TRY IT -
In the passage on partial indexes in Postgres, which composite index does the writer say they would rather use when there are hundreds of tenants and each mostly queries its own rows?

QUOTED PASSAGE -
#####

After moving to partial indexes, the feed stabilized:

  • 50ms p95 for the job feed query (active + ordered by recency) under normal load.
  • Write cost dropped because expired rows stopped participating in the biggest indexes.
  • Index bloat slowed down visibly. I still vacuum, but it’s not constantly fighting giant indexes that include dead weight.

The surprise: I initially created too many partial indexes.

I mirrored every filter permutation (remote + specialty + location + …). Bad move. Postgres can combine bitmap scans sometimes, but you still pay maintenance overhead per index. I deleted the low-value ones and kept only what matched real traffic.

I got that traffic data by logging normalized filter shapes (not raw text) from the API: remote=true, location=CA, specialty=child-adolescent, etc. Two days of logs made the index decisions obvious.

When This Doesn't Work

Partial indexes break down when the “hot subset” isn’t stable.

If users query all statuses equally, you don’t have a subset to target. Same story if your predicate changes constantly (today it’s status='active', tomorrow it’s “active OR sponsored OR pinned”).

Also: if you have hundreds of tenants and each tenant mostly queries its own rows, partial indexes per-tenant are a trap. You’ll drown in indexes. At that point I’d rather use a composite index on (tenant_id, posted_at, id) and keep the schema boring.

And if you genuinely need strict retention and cheap drops, partitioning wins.

Key Takeaways

  • Index what users query, not what exists in the table. My users query status='active' almost exclusively.
  • Partial indexes are a write-optimization tool as much as a read-optimization tool.
  • Keep index count low. I started with 9 partial indexes and ended with 3 that mattered.
  • Make query shape a contract. If the app forgets the predicate (status='active'), performance becomes random.
  • Use real traffic to drive index design. Two days of filter-shape logs saved me from guessing.

Closing

Partial indexes gave me predictable reads without turning my ingest pipeline into an index-maintenance job.

If you’re running Postgres for a “mostly-active” dataset: do you model it as a status column with partial indexes, or do you physically split hot/cold data (partitioning or separate tables)? Where did your approach start hurting?

#####

INPUT DATA -
# Charges and bonding: Au5I4Cl, polymorph S531

Calculated with VASP (r²SCAN+rVV10, r²SCAN and HSE06).

The nominal charges in Au5I4Cl are Au +1, I -1 and Cl -1.

Charges and bonding of Au5I4Cl in polymorph S531
Structure: S531 (Cmm2), 20 atoms
Method: Bader basins of the density in r²SCAN with rVV10, by critic2

Bader charges (e) and basin volumes (Å³), as each element's mean (± is the change with lighter settings and to HSE06, and at least 0.01)
Au: +0.09 ± 0.01, nominal charge +1, volume 24.2, sites from +0.04 to +0.17
I: -0.03 ± 0.01, nominal charge -1, volume 40.0, sites from -0.04 to -0.01
Cl: -0.36 ± 0.01, nominal charge -1, volume 27.4
Nominal charges are assumed with the formula, for every polymorph alike, and need not be this structure's oxidation states

Hirshfeld charges (e), as each element's mean
Au +0.07, I -0.06, Cl -0.11

Least density on the line between neighbours (e/Å³), as a mean, with their mean distance and the ELF there
Au–Cl: 0.61 at 2.37 Å, ELF 0.30
Au–I: 0.52 at 2.62 Å, ELF 0.45
Au–Au: 0.22 at 3.01 Å, ELF 0.15

Range of the smooth density's electrostatic energy at the nuclei, among each element's sites (eV; not core levels: no exchange, correlation or one-centre terms)
Au 0.72, I 0.89, Cl 0.02

Wall time and hardware
Rough PBE steps, only to start the orbitals (for the charges), in VASP at 600 eV, 20 atoms of S531 (Cmm2), 13 k-points, 148 bands: 111 s on 16 CPU cores (AMD EPYC)
r²SCAN+rVV10, self-consistent (for the charges), in VASP at 600 eV, 20 atoms of S531 (Cmm2), 13 k-points, 148 bands: 231 s on 16 CPU cores (AMD EPYC)
r²SCAN+rVV10, ELF of converged orbitals (for the charges), in VASP at 600 eV, 20 atoms of S531 (Cmm2), 13 k-points, 148 bands: 9 s on 16 CPU cores (AMD EPYC)
Rough PBE steps, only to start the orbitals (for the charges' error bars), in VASP at 500 eV, 20 atoms of S531 (Cmm2), 4 k-points, 148 bands: 66 s on 16 CPU cores (AMD EPYC)
r²SCAN, self-consistent (for the charges' error bars), in VASP at 500 eV, 20 atoms of S531 (Cmm2), 4 k-points, 148 bands: 93 s on 16 CPU cores (AMD EPYC)
HSE06, self-consistent from converged r²SCAN orbitals (for the charges' error bars), in VASP at 500 eV, 20 atoms of S531 (Cmm2), 4 k-points, 148 bands: 1757 s on 16 CPU cores (AMD EPYC)
Bader basins in critic2, 20 atoms of S531 (Cmm2), grid 64×64×500: 6.2 s with 16 CPU threads (AMD EPYC)
Hirshfeld charges in critic2, 20 atoms of S531 (Cmm2), grid 64×64×500: 8.3 s with 16 CPU threads (AMD EPYC)

| −0.158 | 1.46×10¹⁷ | 0.7643 | −0.0079 | 0.0039 | 0.1320 | 0.0024 | 0.0063 |
| −0.138 | 3.16×10¹⁷ | 1.6547 | −0.0171 | 0.0085 | 0.2857 | 0.0052 | 0.0137 |
| −0.118 | 6.83×10¹⁷ | 3.5774 | −0.0370 | 0.0184 | 0.6175 | 0.0112 | 0.0296 |
| −0.098 | 1.47×10¹⁸ | 7.7111 | −0.0805 | 0.0394 | 1.3297 | 0.0242 | 0.0637 |
| −0.078 | 3.16×10¹⁸ | 16.5155 | −0.1751 | 0.0836 | 2.8424 | 0.0519 | 0.1355 |
| −0.058 | 6.70×10¹⁸ | 34.9083 | −0.3824 | 0.1732 | 5.9827 | 0.1102 | 0.2831 |
| −0.038 | 1.39×10¹⁹ | 71.8802 | −0.8374 | 0.3424 | 12.2099 | 0.2286 | 0.5691 |
| −0.018 | 2.76×10¹⁹ | 141.1630 | −1.8233 | 0.6248 | 23.5430 | 0.4536 | 1.0694 |
| +0.002 | 5.14×10¹⁹ | 257.3870 | −3.8406 | 1.0143 | 41.4055 | 0.8325 | 1.8150 |
| +0.022 | 8.78×10¹⁹ | 426.5260 | −7.4663 | 1.4428 | 64.1989 | 1.3654 | 2.7203 |

Between those rows, the 1.1×10¹⁷ electrons per cm³ of a net doping of 10¹⁷ have this σ/τ, in the same unit:

```
    0.5587    -0.0058     0.0029
   -0.0058     0.0965     0.0017
    0.0029     0.0017     0.0046
```

Dividing by ne²/mₑ = 0.3004, also in that unit, gives 1/m in 1/mₑ:

```
    1.860    -0.019     0.010
   -0.019     0.321     0.006
    0.010     0.006     0.015
```

Its principal masses are 0.54 along [1 0 0], 3.1 along [0 1 0] and over 30 along [0 0 1]. The conductivity mass of grains side by side is their harmonic mean, 1.37 mₑ. The Fermi level lies 0.166 eV from the edge, inside the gap, where one parabolic band of free electrons would hold 4.10×10¹⁶ per cm³. The density-of-states mass is therefore (1.07×10¹⁷/4.10×10¹⁶)^(2/3) = 1.89 mₑ.

With four different tenths of the k-points left out of the fit, though never the two at the edges, the conductivity mass is 1.367, 1.366, 1.367 and 1.367. Its largest change, 0.0014 mₑ, is taken as the error from the sampling. BoltzTraP2's four fits and sums, for both carriers, took 6 s on 4 CPUs (AMD EPYC).

Hotter carriers reach further from the edge, where a band is no longer a parabola and other valleys begin:

| Carriers | T (K) | Lightest | Middle | Heaviest | Conductivity mass | Density-of-states mass |
| --- | --- | --- | --- | --- | --- | --- |
| holes | 300 | 1.00 | 4.71 | 17.8 | 2.37 | 2.72 |
| holes | 600 | 1.28 | 10.1 | over 30 | 3.32 | 2.62 |
| holes | 900 | 1.47 | 16.3 | over 30 | 3.97 | 2.44 |
| electrons | 300 | 0.538 | 3.11 | over 30 | 1.37 | 1.89 |
| electrons | 600 | 0.654 | 5.65 | over 30 | 1.75 | 1.67 |
| electrons | 900 | 0.790 | 9.23 | over 30 | 2.18 | 1.50 |

### The undoped crystal

A band holds carriers as N = 2(m kT/2πħ²)^(3/2) levels at its edge would, with m the density-of-states mass above. Heat then excites nᵢ = √(N_c N_v) exp(−E_g/2kT) of each kind. The gap is 0.206 + 0.212 = 0.418 eV, with the correction from the dielectric-dependent hybrid of r²SCAN, and is kept at its value for atoms at rest. Hybrids differ in how much exact exchange they mix in, and so in the gap. In the calculation of this polymorph's optics, HSE06 widens it by 0.357 − 0.216 = 0.141 eV. That would multiply nᵢ at 300 K by exp((0.212 − 0.141) eV/2kT), which is about 3.9, and shows how uncertain nᵢ is.

| T (K) | N_c (per cm³) | N_v (per cm³) | E_g/2kT | nᵢ (per cm³) | Fermi level above the valence top (eV) |
| --- | --- | --- | --- | --- | --- |
| 300 | 6.53×10¹⁹ | 1.13×10²⁰ | 8.08 | 2.66×10¹⁶ | 0.216 |
| 600 | 1.53×10²⁰ | 3.01×10²⁰ | 4.04 | 3.77×10¹⁸ | 0.226 |
| 900 | 2.40×10²⁰ | 4.96×10²⁰ | 2.69 | 2.33×10¹⁹ | 0.237 |

### Limits

A mass's error bar is its largest change when a tenth of the k-points is left out of the fit. That covers the sampling alone, and not the functional or the model. Along [0 1 0] and [0 0 1] the holes' mass is over 3, so their motion that way would be by hopping, and band transport's values along it aren't to be believed. Along [0 1 0] and [0 0 1] the electrons' mass is over 3, so their motion that way would be by hopping, and band transport's values along it aren't to be believed. Spin–orbit coupling is left out of S1, though heavy elements make up much of a band edge in the run that relaxed the cell, so that side's mass is uncertain. No Boltzmann mobility is given. The least direct gap is under 0.5 eV in the r²SCAN+rVV10 run that relaxed the cell, so the lightest mass is probably too small. Whether the crystal can be doped is a question for its defects.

#####

EXERCISE RESPONSE -
A composite index on (tenant_id, posted_at, id).